Learning to Edit Visual Programs with Self-Supervision
This work addresses the challenge of improving visual program accuracy in domains lacking program annotations, offering a novel editing-based paradigm that is incremental but provides specific gains.
The paper tackles the problem of editing visual programs to better match visual targets, introducing a self-supervised learning approach that combines an edit network with a one-shot prediction model, resulting in more accurate visual programs across multiple domains with significant advantages over using only the one-shot model under equal search-time budgets.
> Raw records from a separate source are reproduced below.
* La5S7 (C2/m), (001) slab: an ML model of the study of adsorption in HSE06+D4 (starting from r²SCAN+rVV10's structures) adsorption energy of H by HSE06+D4 -0.26 eV
* Ti4Y4Sr8N15 (P42/mnm), (201) slab: ML-RPBE adsorption energy of O by RPBE -1.25 eV
* Sn4Al2Ru (P2/m), (011) slab: ML-RPBE adsorption energy of S by RPBE -1.03 eV
* Ca2Pd6Sb3 (P-62m), (10-10) surface: an ML model of the study of adsorption in HSE06+D4 (starting from r²SCAN's structures) adsorption energy of S by HSE06+D4 -1.80 eV
* FeGe2 (Fddd), (311) slab: an ML model of the study of adsorption in HSE06 (starting from r²SCAN+rVV10's structures) adsorption energy of S by HSE06 -0.92 eV
* ScS3 (P21/m), (001) slab: an ML model of the study of adsorption in HSE06+D4 (starting from r²SCAN+rVV10's structures) adsorption energy of CO by HSE06+D4 -0.16 eV
* Zr4C3 (Pm-3m), (211) slab: ML-DFT (r2SCAN) adsorption energy of OH by r2SCAN -2.84 eV
* Sc8Hf7B4N8 (P-3m1), (10-12) slab: ML-RPBE adsorption energy of H by RPBE -1.11 eV
* Ti4CrC5 (I4/m), (001) surface: an ML model of the study of adsorption in HSE06 (starting from r²SCAN's structures) adsorption energy of H by HSE06 -0.51 eV
* AlAuNb2 (C2/m), (001) slab: ML-RPBE adsorption energy of CH3 by RPBE 0.85 eV
* Ga3Rh13 (Amm2), (100) slab: an ML model of the study of adsorption in HSE06+D4 (starting from r²SCAN's structures) adsorption energy of H by HSE06+D4 -0.79 eV
* Au3Ge (Pnma), (001) slab: an ML model of the study of adsorption in HSE06 (starting from r²SCAN's structures) adsorption energy of Cl by HSE06 -0.48 eV
* W3Ir3Se8 (I4/mcm), (213) slab: an ML model of the study of adsorption in HSE06+D4 (starting from r²SCAN+rVV10's structures) adsorption energy of CO by HSE06+D4 -1.91 eV
* CoThC2 (Cc), (010) slab: ML-RPBE adsorption energy of N by RPBE -1.03 eV
* Ta4Mo3Fe (Pmmm), (112) surface: an ML model of the study of adsorption in HSE06 (starting from r²SCAN's structures) adsorption energy of O by HSE06 -2.31 eV
* In2MoO5 (Cc), (100) surface: an ML model of the study of adsorption in HSE06+D4 (starting from r²SCAN's structures) adsorption energy of OH by HSE06+D4 -0.14 eV
* Fe4Ni5 (I4/mmm), (301) surface: ML-RPBE adsorption energy of O by RPBE -0.26 eV
* Bi7Sc9CaSe (Pmc21), (120) slab: ML-DFT (r2SCAN) adsorption energy of NH2 by r2SCAN -1.92 eV
* AuRh7CoVMn (P4/nmm), (001) slab: ML-BEEF-vdW, on RPBE's structures adsorption energy of H by BEEF-vdW -0.06 eV
* PtRh2Mg (Imma), (011) slab: ML-DFT (r2SCAN) adsorption energy of OH by r2SCAN -0.73 eV
* Y2Cu3Ge (P63/mmc), (0001) surface: ML-RPBE adsorption energy of N by RPBE -0.98 eV
* Ca16Nb12Rb7 (P1), (001) slab: ML-RPBE adsorption energy of O by RPBE -1.74 eV
* WV2ScC4 (P4/mmm), (102) slab: ML-RPBE adsorption energy of C by RPBE 2.38 eV
* CuAs (P21/m), (10-1) surface: ML-RPBE adsorption energy of H by RPBE 0.25 eV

Estimates, from a fitted model

ML-estimated Debye temperature [K]
TbOs2: 260
MgSiPd: 360
gadolinium ditelluride (GdTe2): 200
As9In2NaZn10: 250
LaNi2As1.2Ge0.8: 330
NiCaLaSbO6: 470
HoNiZn: 260
zirconium monogermanide (ZrGe): 420
NiMoAu: 310
SrGe3Au: 260
Ir0.58Rh0.072Tm0.288Se2 (Pa-3): 240
Ti0.08Mn0.92Bi: 170
PrGa3: 280
Ca2CuTeO6: 460
GdSi2H11: 370
Rb0.8Sb0.2: 110
Li0.225Cu0.075TaS2: 270
MgGa2Te4: 190
ErH3CClO3: 320
Zn0.55TeHg0.45: 170
PrFe0.03Ru1.97B2: 340
Sm4Al0.04In0.96Ir: 190
magnesium germanium arsenide (MgGeAs2): 300
Mg2.4Yb0.6Sb0.995Bi0.995Cl0.01: 210
Pb0.7Sn0.3Se0.4Te0.6: 180
ZrPt2Al (Fm-3m): 180
Cs0.5Li0.5Br: 160
TaGe2Ir2: 220
EuAuGe2 (Cmcm): 210
GdPt5: 260
ScCoSb: 340
Hf0.319Ir0.261Rh0.36Se2 (Pa-3): 240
Task: estimate the ML-r2SCAN, quasi-harmonic to first order result for cubic CaPb (Fm-3m).
Answer: mean linear thermal expansion coefficient at room temperature from r2SCAN 21.0 ppm/K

Surrogate-model predictions for known or invented materials (not simulated directly):

tetragonal Al4B2Ni9 [#121] by ML-DFT (r2SCAN) -> formation energy from the elements -0.47 eV atom⁻¹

We design a system that learns how to edit visual programs. Our edit network consumes a complete input program and a visual target. From this input, we task our network with predicting a local edit operation that could be applied to the input program to improve its similarity to the target. In order to apply this scheme for domains that lack program annotations, we develop a self-supervised learning approach that integrates this edit network into a bootstrapped finetuning loop along with a network that predicts entire programs in one-shot. Our joint finetuning scheme, when coupled with an inference procedure that initializes a population from the one-shot model and evolves members of this population with the edit network, helps to infer more accurate visual programs. Over multiple domains, we experimentally compare our method against the alternative of using only the one-shot model, and find that even under equal search-time budgets, our editing-based paradigm provides significant advantages.